> [Task prompt]
According to the text on saving early for retirement, what is the number one regret of most FIRE devotees?

This is what everyone should be doing, but no one is. Everyone is forgetting that time is half of the equation! O(2^m+t)
If you have time on your side you should be trying your hardest to save as much as you can. The younger you are, the more urgent; as the money you save will be worth exponentially more.
What if you don’t earn enough?
Even though I believe that anyone can make the wage of a CEO , I know that some people aren’t capable of saving a lot due to financial commitments. This is the reason why it’s even more important to save earlier before you pick up these commitments.
There are no bounds to the length you should go to save when you are young. You could live with your parents or pick up extra jobs. These years will define the rest of your working life.
All of the simulations in this post work exactly the same way if you cannot save the amount shown straight away, you just have to push back your numbers by N amount of years.
Why people don’t talk about this
The subject of time isn’t discussed much in the FIRE community. This is likely because a lot of people on this pathway found our little group later in life. As the power of time is exponential, they can’t use it to its full advantage.
Not starting earlier is the number one regret from most FIRE devotees, it’s mine too. Regret usually manifests with self-affirmation, and as blogs are portals to a persons’ inner-mind, this attitude bleeds through into their writing.
But make no mistake, if you are young and reading this, you should save right now! It’s an emergency. Yes, you could defer your savings in the hope of earning more and saving more later, but time is equal to money.
Time is the one thing that you have right now, don’t sacrifice it in the hope of earning more later.
Here’s an extra little simulation to mull over:
I was working at 16 years old on minimum wage. If instead of going to University I continued living with my parents and invested all of my minimum-wage earnings until the age of 22…
I would have enough to retire at the age of 40.
Yep. For most people with early retirement as a goal, they would have reached their goal earlier if they didn’t go to University and if they never earned more than minimum wage. This stuff absolutely blows my mind.
TIME is just as important as earning more. In fact, it’s better than earning more, because it’s a commodity that is guaranteed.
If you’ve got time on your hands, don’t waste it.

> [Data records]
Relaxed structures from a DFT study of a Ga dangling bond (backed by three N) near the interface of Si3N4 on the polar faces of Al0.25Ga0.75N

They can include metastable forms and reference structures, such as a clean host or a free molecule. Learned potentials proposed many of the starting structures, and made any amorphous part.

A reaction's end (Al20FGa55H21N146Si50, net moment 1 μB), relaxed in r2SCAN:
293
Lattice="11.4786 0 0 -0.4415 11.4701 0 -0.3003 -0.2072 23.7841" pbc="T T T"
H 7.258 10.335 0.013
N 10.195 1.202 0.472
N 0.043 6.631 0.525
N 9.172 4.407 0.672
N 6.989 1.983 0.775
N 3.831 2.717 0.823
N 0.749 3.523 0.828
N 6.086 5.029 0.752
N 2.124 8.902 0.826
N 10.561 9.684 0.805
N 4.303 11.083 0.771
N 1.635 0.421 0.936
N 3.1 5.809 0.933
N 8.302 7.373 0.905
N 5.242 8.046 0.895
N 7.465 10.428 0.997
Ga 8.741 2.501 1.232
Al 0.404 1.682 1.345
Ga 10.14 7.859 1.312
Al 9.247 10.971 1.3
Ga 6.533 0.283 1.416
Ga 3.358 0.898 1.426
Ga 5.686 3.193 1.383
Ga 2.578 4.1 1.441
Ga 10.951 4.875 1.384
Ga 7.832 5.574 1.428
Al 4.763 6.273 1.433
Ga 1.79 7.052 1.357
Al 0.838 10.191 1.397
Ga 6.986 8.636 1.526
Ga 3.9 9.334 1.482
N 8.789 2.521 3.241
N 9.227 10.943 3.218
N 0.358 1.761 3.26
N 5.661 3.328 3.344
N 10.965 4.852 3.297
N 10.103 7.848 3.274
N 0.861 10.082 3.31
N 6.526 0.213 3.362
N 3.49 0.961 3.374
N 2.576 4.062 3.391
N 7.824 5.553 3.352
N 4.824 6.335 3.356
N 1.735 7.119 3.356
N 6.947 8.619 3.435
N 3.896 9.326 3.408
Ga 1.684 0.451 3.905
Ga 10.097 1.248 3.926
Ga 6.997 2.021 3.916
Ga 9.202 4.293 3.935
Al 3.042 5.836 3.907
Ga 10.547 9.654 3.912
Ga 3.902 2.761 3.974
Ga 0.804 3.525 3.95
Al 6.087 5.064 3.958
Ga -0.033 6.616 3.974
Ga 8.332 7.349 3.957
Al 5.216 8.084 3.998
Al 2.136 8.862 3.981
Ga 7.455 10.439 3.952
Ga 4.342 11.15 4.021
N 6.106 5.053 5.843
N 2.998 5.854 5.835
N 1.695 0.469 5.882
N 10.098 1.236 5.879
N 6.988 1.967 5.887
N 3.896 2.76 5.92
N 0.776 3.554 5.906
N 9.253 4.31 5.886
N -0.03 6.568 5.927
N 8.337 7.37 5.895
N 5.191 8.138 5.877
N 2.164 8.861 5.883
N 10.537 9.66 5.864
N 7.424 10.463 5.905
N 4.369 11.138 5.977
Al 6.552 0.223 6.513
Ga 0.384 1.749 6.541
Ga 8.763 2.509 6.496
Ga 5.673 3.27 6.517
Ga 2.569 4.064 6.507
Al 10.983 4.813 6.506
Ga 7.874 5.568 6.48
Ga 4.774 6.329 6.504
Al 1.721 7.105 6.479
Ga 10.114 7.883 6.516
Ga 6.977 8.651 6.487
Al 3.893 9.372 6.508
Ga 0.831 10.152 6.534
Ga 9.213 10.924 6.524
Ga 3.453 0.974 6.55
N 6.544 0.226 8.417
N 8.759 2.514 8.437
N 10.995 4.805 8.401
N 7.828 5.567 8.415
N 1.728 7.111 8.37
N 6.945 8.635 8.431
N 3.922 9.337 8.399
N 3.425 1.014 8.527
N 0.417 1.714 8.513
N 5.636 3.298 8.476
N 2.612 4.022 8.47
N 4.827 6.328 8.463
N 10.107 7.923 8.457
N 0.846 10.202 8.509
N 9.217 10.925 8.474
Ga 9.202 4.326 9.009
Al 6.11 5.048 9.035
Ga -0.038 6.617 9.015
Ga 8.317 7.373 9
Al 5.224 8.1 9.019
Ga 4.325 11.136 9.03
Al 1.706 0.463 9.142
Ga 10.086 1.246 9.093
Ga 6.985 2.01 9.079
Al 3.906 2.783 9.078
Ga 0.842 3.533 9.118
Ga 3.021 5.831 9.082
Ga 2.153 8.871 9.107
Ga 7.437 10.415 9.066
Ga 10.558 9.703 9.18
N 9.197 4.331 10.928
N 6.128 5.021 10.925
N -0.015 6.663 10.936
N 8.344 7.398 10.907
N 5.209 8.103 10.906
N 10.072 1.308 11.033
N 7.045 1.99 11.05
N 3.914 2.785 10.991
N 2.963 5.856 11.029
N 7.445 10.415 11.021
N 4.278 11.058 10.984
N 1.691 0.469 11.088
N 0.819 3.512 11.115
N 2.178 8.828 11.075
N 10.559 9.772 11.196
Ga 3.493 0.98 11.507
Ga 10.967 4.887 11.515
Ga 6.493 0.166 11.578
Al 0.346 1.731 11.643
Al 8.795 2.597 11.558
Ga 5.693 3.256 11.631
Ga 7.863 5.637 11.563
Ga 4.783 6.287 11.552
Ga 10.096 7.917 11.597
Ga 6.985 8.609 11.557
Al 3.927 9.277 11.605
Al 1.668 7.09 11.673
Ga 2.594 4.077 11.783
Ga 9.134 11.042 11.758
Ga 0.929 10.124 11.883
H 0.227 1.52 13.211
N 6.117 -0.055 13.395
F 3.948 1.225 13.43
N 8.964 2.972 13.357
N 10.79 5.231 13.432
N 6.967 8.292 13.442
N 8.064 5.785 13.472
N 4.988 6.128 13.45
N 1.384 7.186 13.541
N 9.979 7.837 13.488
N 2.946 4.272 13.65
N 4.036 8.72 13.55
N 5.606 3.182 13.691
N 9.038 0.011 13.776
N 1.509 9.867 13.819
H 6.563 3.452 13.939
H -0.028 4.557 13.868
Si 9.148 4.592 13.913
H 4.267 9.654 13.931
Si 8.383 7.424 13.997
Si 5.472 7.636 14.037
Si -0.223 6.863 14.11
Si 4.552 4.657 14.194
Si 5.558 1.338 14.325
H 0.411 2.662 14.292
Si 2.355 8.389 14.317
H 9.336 10.989 14.335
Si 8.822 1.748 14.529
Si 6.972 11.195 14.474
N 0.513 3.43 14.967
N 7.242 1.405 15.06
Si 2.154 3.879 15.109
Si 0.873 10.678 15.136
N 1.337 0.902 15.395
H 2.857 11.167 15.4
N 10.611 10.632 15.548
N 9.191 4.357 15.579
N 3.323 2.684 15.694
N 5.673 7.677 15.746
N 8.455 7.832 15.711
N 10.017 1.867 15.783
N 6.65 10.189 15.799
N 4.844 0.588 15.853
N 4.696 4.79 15.927
N -0.386 6.796 15.862
Si 10.59 3.476 16.011
N 2.785 8.088 16.004
Si 2.919 1.11 16.098
Si -0.225 0.799 16.16
H 9.023 5.148 16.186
N 1.951 5.249 16.234
Si 7.04 8.585 16.293
Si 9.798 7.575 16.749
Si 4.352 7.947 16.74
Si 4.507 3.287 16.807
N 1.23 10.041 16.771
Si 5.355 10.874 16.807
H 6.436 2.078 16.923
Si 3.449 5.367 17.041
Si 0.5 5.749 16.993
Si -0.419 10.191 17.155
Si 2.495 9.211 17.438
N 4.247 9.611 17.355
N 11.061 4.202 17.459
N 5.698 2.354 17.577
H 6.805 6.043 17.687
N 2.588 1.298 17.778
N 10.268 8.902 17.808
N -0.213 0.304 17.875
N 9.394 6.422 17.939
N 4.053 6.691 17.927
N 3.481 3.971 18.033
N 7.075 8.763 18.01
N 6.897 0.126 18.063
H 2.024 0.575 18.198
N 0.6 6.742 18.434
H 8.748 2.127 18.496
Si 7.923 5.983 18.642
Si 2.659 2.696 18.767
Si 7.386 10.342 18.76
Si 10.055 3.874 18.904
Si 5.921 1.272 19.015
N 9.624 2.197 19.01
N 8.348 4.42 19.189
Si 10.565 6.499 19.22
N 2.112 8.85 19.179
Si 10.338 0.672 19.303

> [Answer to this problem]
Not starting earlier.